There are several different paths of Tantra yoga which I won't go into here but all paths practice through repetitive rituals and techniques though they may vary across teachers and ideologies. Some examples are: repetitive words or phrases (mantras), repetitive gazing at geometric patterns and symbols (mandala), hand gestures (mudra), mapping of the microcosm within one's body to the macrocosmic elements outside as the subtle body (kundalini-yoga), assignments of icons and sounds (nyasa), meditation (dhyana), ritual worship (puja), initiation (diksha) and others. Tantra is best practiced with a guru or teacher who can explain and observe as you learn the techniques. The goal in Tantra is to become more aligned mentally and energetically to the world around you. For me, the precise alignment of the physical body has been a primary focus and now I am beginning to shift and include the alignment of the mental, spiritual and energy bodies to move as one.

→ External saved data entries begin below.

Crystal record: CuRh2Zn (I-4m2)

This crystal was derived from IrRh2Zn (I-4m2) by replacing Ir by Cu.

Structure relaxed by r2SCAN in our DFT code. Relaxed separately: the hybrid HSE06 (our DFT code).

Computing times, on virtual CPUs of a shared AMD EPYC server
Method | k-points | One run
r2SCAN (our DFT code) | 13×13×13 | 2.3 min on 1 CPU
LAK (VASP) | 13×13×13 | not given
HSE06 (our DFT code) | 11×11×11 | 74 s on 12 CPUs
HISS (our DFT code) | 11×11×11 | 79 s on 12 CPUs
One run is the wall time to compute the 4-atom cell from scratch, at fixed geometry with those k-points, plus any analysis of its bands, orbitals and charges, which differs between methods.

In a related crystal, the Drude plasma energy (mean over directions) still moved with a finer grid through the Fermi surface. r2SCAN tends to overstate a metal's moments. The plasma energy is the unscreened one, from the bands' slopes on the Fermi surface, which was sampled on a fine grid of its own, and not on the k-mesh. It is not the plasmon's energy, which is shifted by transitions between bands. Among metals that have been measured, Drude fits to optical data mostly come within 10% of such values for simple and noble metals. They are up to about 40% lower for transition metals and their compounds, and lower still for strongly correlated ones. The mean over directions is a root mean square. HSE06 tends to make a metal's bands too wide and its moments too large, so a GGA is often nearer to measurement. The spins were started parallel, and another order may lie lower.

The crystal is tetragonal (I-4m2). Its primitive cell in JSON:
{"lattice_angstrom": [[-1.8664, 1.8664, 3.784], [1.8664, -1.8664, 3.784], [1.8664, 1.8664, -3.784]], "species": ["Zn", "Rh", "Rh", "Cu"], "fractional": [[0.75, 0.25, 0.5], [0.0, 0.0, 0.0], [0.25, 0.75, 0.5], [0.5, 0.5, 0.0]]}

Formation energy (eV/atom): r2SCAN gives −0.124, HSE06 gives −0.186
Spin moment per atom (μB): r2SCAN gives 0.27, HSE06 gives 0.31
Volume per atom (Å³): r2SCAN gives 13.18, HSE06 gives 13.32
Drude plasma energy (mean over directions), in eV: r2SCAN gives 3.60

It has no band gap in r2SCAN, and the states at the Fermi level are mainly Rh d. It has none in HSE06 or HISS either. LDA in the program VASP disagrees on the spin moment per atom, giving 0.00 μB. PBEsol in our DFT code disagrees on the spin moment per atom, giving 0.10 μB.

At 0 K, PBEsol in our DFT code finds no imaginary vibration at the zone centre.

Crystal record: FrLuSe2 (P63/mmc)

The starting structure is a guess, made by putting other elements into another crystal's structure, with its cell estimated from like compounds, by learned potentials and a fit to DFT's volumes.

Method
Structure relaxed by r2SCAN in our DFT code. Also run on that structure: the hybrid HSE06 (VASP). Relaxed separately: PBEsol (our DFT code) and r2SCAN+SOC (our DFT code).

Computing times, on virtual CPUs of a shared AMD EPYC server
Method | k-points | One run
r2SCAN (our DFT code) | 8×8×2 | 52 s on 1 CPU
PBEsol (our DFT code) | 8×8×2 | 50 s on 1 CPU
r2SCAN+SOC (our DFT code) | 8×8×2 | 49 s on 2 CPUs
HSE06 (VASP) | 4×4×1 | not given
DD-r2SCANH (our DFT code) | 4×4×1 | 24 s on 2 CPUs
One run is the wall time to compute the 8-atom cell from scratch, at fixed geometry with those k-points, plus any analysis of its bands, orbitals and charges, which differs between methods. One run of DD-r2SCANH (our DFT code) leaves out the run for its permittivity.

Structure
The crystal is hexagonal, P63/mmc (No. 194), with a = 4.175 Å, c = 16.970 Å. Its sites are Se 4f (2/3, 1/3, 0.0892); Lu 2a (0, 0, 0); Fr 2c (1/3, 2/3, 1/4). Lu has 6 Se at 2.85 Å.

Stability
At 0 K, r2SCAN finds no imaginary vibration at the zone centre.

Properties
Property | Method and value
Band gap (eV) | r2SCAN gives 2.23, HSE06 gives 2.70, PBEsol gives 1.64, r2SCAN+SOC gives 2.07
Formation energy (eV/atom) | r2SCAN gives −1.908, PBEsol gives −1.633, r2SCAN+SOC gives −1.907
Volume per atom (Å³) | r2SCAN gives 32.02, PBEsol gives 30.69, r2SCAN+SOC gives 31.94
Mean static permittivity | r2SCAN gives 12.0, PBEsol gives 13.5
Bulk modulus (GPa) | PBEsol gives 40
Harmonic-mean electron mass (m_e) | r2SCAN gives 0.441, PBEsol gives 0.415, r2SCAN+SOC gives 0.443
Harmonic-mean hole mass (m_e) | r2SCAN+SOC gives 0.49
Mean electronic permittivity | r2SCAN gives 5.30, PBEsol gives 6.26
Shear modulus (GPa) | PBEsol gives 24

In r2SCAN the gap is indirect; the valence edge is mainly Se p. HLE16 in the program VASP disagrees on the harmonic-mean electron mass, giving 0.644 m_e.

Ca3Fe2O5F2 (I4/mmm)

Ca3Fe2O5F2 was built from Ca3Fe2O5Cl2 (I4/mmm) by replacing Cl by F.

Structure relaxed by r2SCAN in the program VASP. Relaxed separately: PBEsol (VASP) and the machine-learned potential MACE-MPA-0.

Computing times, on virtual CPUs of a shared AMD EPYC server
Method | k-points | One run
r2SCAN (VASP) | 9×9×9 | not given
PBEsol (VASP) | 9×9×9 | not given
HSE06 (VASP) | 5×5×5 | not given
MACE-MPA-0 | n/a | under 1 s on 1 CPU
PBEsol+DMFT (w2dynamics) | 10×10×10 | 10 min on 8 CPUs
One run is the wall time to compute the 12-atom cell from scratch, at fixed geometry with those k-points, plus any analysis of its bands, orbitals and charges, which differs between methods. DMFT's k-points and times are for primitive cells, which can have fewer atoms, and one run covers its bands and all the iterations of its loop.

A machine-learned potential finds that this structure, once disturbed, distorts and gains at least 57 meV per atom. r2SCAN tends to overstate a metal's moments. r2SCAN often misses the gap of magnetic compounds like this one. The density of states is a broadened average over interpolated bands, and can be 20% or more from the value at the Fermi level itself. The spins were started parallel, and another order may lie lower.

Property | Method and value
Formation energy (eV/atom) | r2SCAN gives −2.757
Spin moment per atom (μB) | r2SCAN gives 0.77, PBEsol gives 0.55
Volume per atom (Å³) | r2SCAN gives 12.39, MACE-MPA-0 gives 12.96
Bulk modulus (GPa) | MACE-MPA-0 gives 118
Density of states within 0.4 eV of E_F (states/eV per atom) | r2SCAN gives 0.20, PBEsol gives 0.41

It has no band gap in r2SCAN, and the states at the Fermi level are mainly Fe d. In Quantum ESPRESSO, PBEsol gives a density of states within 0.4 eV of E_F of 0.36 states/eV per atom (while in VASP it gives 0.41 states/eV per atom). Dynamical mean-field theory (PBEsol+DMFT in w2dynamics; U = 7.2 eV and J = 0.82 eV on Fe d; a static U of 12 eV on F p and 8 eV on O p) describes the paramagnet at 600 K. Such results depend on U and J, and a gap is typically 0.6 eV off. The paramagnet is an insulator, whose states are 55% Fe d just below the gap and 94% just above. It has a gap of about 2.1 eV and unscreened d moments of up to 4.6 μB.

At 0 K, MACE-MPA-0 finds it unstable, with imaginary vibration at the zone centre (down to 103i cm⁻¹).

{"space_group": "I4/mmm (No. 139)", "abc_angstrom": [3.824, 3.824, 20.335], "angles": [90, 90, 90], "sites": [["O", "2b", 0, 0, 0.5], ["O", "8g", 0, 0.5, 0.1057], ["F", "4e", 0, 0, 0.2866], ["Ca", "2a", 0, 0, 0], ["Ca", "4e", 0, 0, 0.1748], ["Fe", "4e", 0, 0, 0.4057]]}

I am traveling to Koh Phangan, Thailand on the 1st of November to find out more about Tantra Yoga at Agama Yoga Center. I am looking forward to adding some deeper levels of understanding to my primarily western, super alignment and body focused, training. I will use Instagram regularly to add insights that I gain throughout the month. Great job with the sun salutations, keep it up! This month try a mandala mediation.

 

Chakras and Nadi A chakra is an energy point or node in the body. Chakras are believed to be part of the subtle body, not the physical body, and as such, are the meeting points of the subtle (non-physical) energy channels called nadi. Nadi are believed to be channels in the subtle body through which the life force (prana) or vital energy moves. Various scriptural texts and teachings present a different number of chakras. It's believed that there are many chakras in the subtle human body, according to the tantric texts, but there are seven chakras that are considered to be the most important ones. Each chakra is associated with an area in the physical body and when the energy of a chakra is blocked it is believed to cause physical ailments to that area of the body.


 

Mandala Mandala is a Sanskrit word meaning “sacred circle,” which represent the infinite universe, unity, harmony and wholeness. Mandalas have been widely used for centuries by Buddhists, Hindus, American Indians and others who find significant meaning in them. each mandala has different symbolism and meaning and when choosing a mandala for meditation look for one that draws you in.


 

Mandala Meditation 1. With the chosen mandala placed at arm’s length in front of you at eye level, sit comfortably – either on a chair with your feet flat or on the floor with your legs crossed. 2. Breathe slowly and deeply from the diaphragm. 3. Set an intention for your mandala meditation. Choose a question or focus on a problem you are struggling with. 4. Gently gaze at the mandala and relax your eyes so that, initially, the image goes slowly out of focus. 5. Sitting quietly, concentrate on the image fully and allow its shapes, patterns and colors to work on your unconscious mind. When distracting thoughts arise, let them drift away and gently bring your focus back to the mandala and back to your intention. 6. Sit for at least 5 minutes initially, gradually building up your meditation period to 15 minutes or more. 7. When you are ready, slowly bring your attention back to the world around you.